Yarwun Alumina Refinery from the air

Could hydrogen help reduce emissions in the aluminium industry?

New research will help us find out

Aluminium is found in everything from cars to phones. But one of the challenges of producing this essential material responsibly is finding ways to decarbonise the process.

Part of the reason is creating alumina – the main ingredient in aluminium – takes a lot of energy, which in turn creates greenhouse gas emissions. We know new technologies will be essential to helping us reduce our emissions, but many haven’t been proven. And some not yet discovered.

That’s why research, like our partnerships  with the Australian Renewable Energy Agency and Sumitomo Corporation, are so important. Through these two studies at our Yarwun alumina refinery in Gladstone, Queensland, Australia, we hope to find a way to use renewable hydrogen in alumina refining – and other industries too.

Our ambition is to achieve net zero carbon emissions by 2050

Our Sumitomo partnership

We’re partnering with Sumitomo Corporation on a study into building a hydrogen pilot plant at our Yarwun alumina refinery in Gladstone, Queensland, Australia. If the project proceeds, the pilot plant would produce hydrogen for the Gladstone Hydrogen Ecosystem.

Here are five reasons why hydrogen could help reduce industry emissions:

Hydrogen burns cleanly.

When you burn hydrogen, you get steam. Nothing else.

The steam and water created can be put to good use.
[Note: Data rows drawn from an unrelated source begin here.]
First-principles data

| Compound | Space group | System | Functional | Remark | Result |
|---|---|---|---|---|---|
| WPt3 | P6_3/mmc | - | PBEsol | - | density of electronic states g(E) within roughly 0.4 eV on either side of the Fermi level 0.614 states/eV per atom |
| Rb4IrO4(100) surface | I4/m | 12.2 Å thick film | PBEsol | not the ground state | total magnetic moment per atom 0.33 Bohr magnetons per atom |
| La2Ni9Si | Cmmm | neutral vacancy on the La sublattice, 36-atom simulation cell | rVV10 | - | density of electronic states g(E) within roughly 0.4 eV on either side of the Fermi level 1.152 states/eV per atom |
| HfZrNb2Sn2 | I4mm | - | r2SCAN | - | length of lattice vector a 4.046 angstrom; cell length c 15.43 angstrom; D_calc 9.110 g/cm³; average distance from each atom to its closest neighbor 2.893 angstrom; min. internuclear distance 2.861 angstrom |
| YSi2 | P6/mmm | (10-11) surface, 15.7 Å film | PBEsol | - | surface energy per unit area 0.76 J/m2 |
| Hf4GePN2 | P-6m2 | - | HSE06 | - | calculated E_gap 0.00 eV |
| EuCd2Sb2 | P-3m1 | (10-11) surface, 10.7 Å film | r2SCAN | - | ionization potential 3.51 eV |
| Bi4V2O11 | P-1 | neutral vanadium-on-Bi antisite defect (site 2 of 2), 34-atom simulation cell | r2SCAN+D3(BJ) | - | calculated largest gap near EF 1.332 eV; calculated electronic gap between occupied and empty levels 1.332 eV |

Steam can be captured and used in other parts of the refining process. Then, it can be condensed into water, which can be recycled to create more hydrogen. That’s something we’re looking at as part of this study. It’s important because creating 1kg of hydrogen takes 9kgs of water (if, like your friendly editor here, you didn’t study chemistry: it’s the H in H2O). So, creating truly green hydrogen needs renewable energy AND a renewable water supply.
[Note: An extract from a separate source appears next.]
Computed values

## InGa<sub>3</sub>ScAlN<sub>6</sub> (R3, rhombohedral)
DFT-LDA results
remark: doubtful: it includes the strain energy of another functional's geometry
energy of mixing from InGa3Al2N6 and InGa3Sc2N6 in the R3 structure: -0.221 meV/atom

If steam generated from the hydrogen fired calciner is captured and used to replace fossil fuels in other parts of the refining process, we could decarbonise up to 50% of the process.

It has good combustion properties.

Part of the process of extracting alumina from bauxite involves burning the mineral at around 1000 degrees Celsius in huge heaters, known as calciners. And there are only a few ways you can achieve the temperature needed. Hydrogen’s properties make it well suited to these kinds of industrial processes, like alumina refining.

If we get the technology right, it could make hydrogen more affordable.

For hydrogen to be widely adopted, it also needs to be a cost-efficient solution. One of the ways we can make it more affordable for wider industrial use is by developing technologies that can be built into existing infrastructure, avoiding the need to build new equipment or making large-scale (expensive) modifications. Our engineering teams are looking at how we may be able to do that.

It can be powered by other types of renewable energy.

Solar and wind power can be used to drive the processes behind creating renewable hydrogen.

Solar panels, Weipa operations

Our ARENA partnership

We’re partnering with ARENA to assess hydrogen use in industry and support a coordinated approach to developing a local supply chain.


We will learn:

  • How hydrogen can be stored, transported and used safely for alumina refining
  • Engineering solutions for designing and building equipment to capture steam and burn hydrogen at an industrial scale
  • What we learn will help us with the next step: testing full-scale pilot technology that can be safely retrofitted to existing refineries.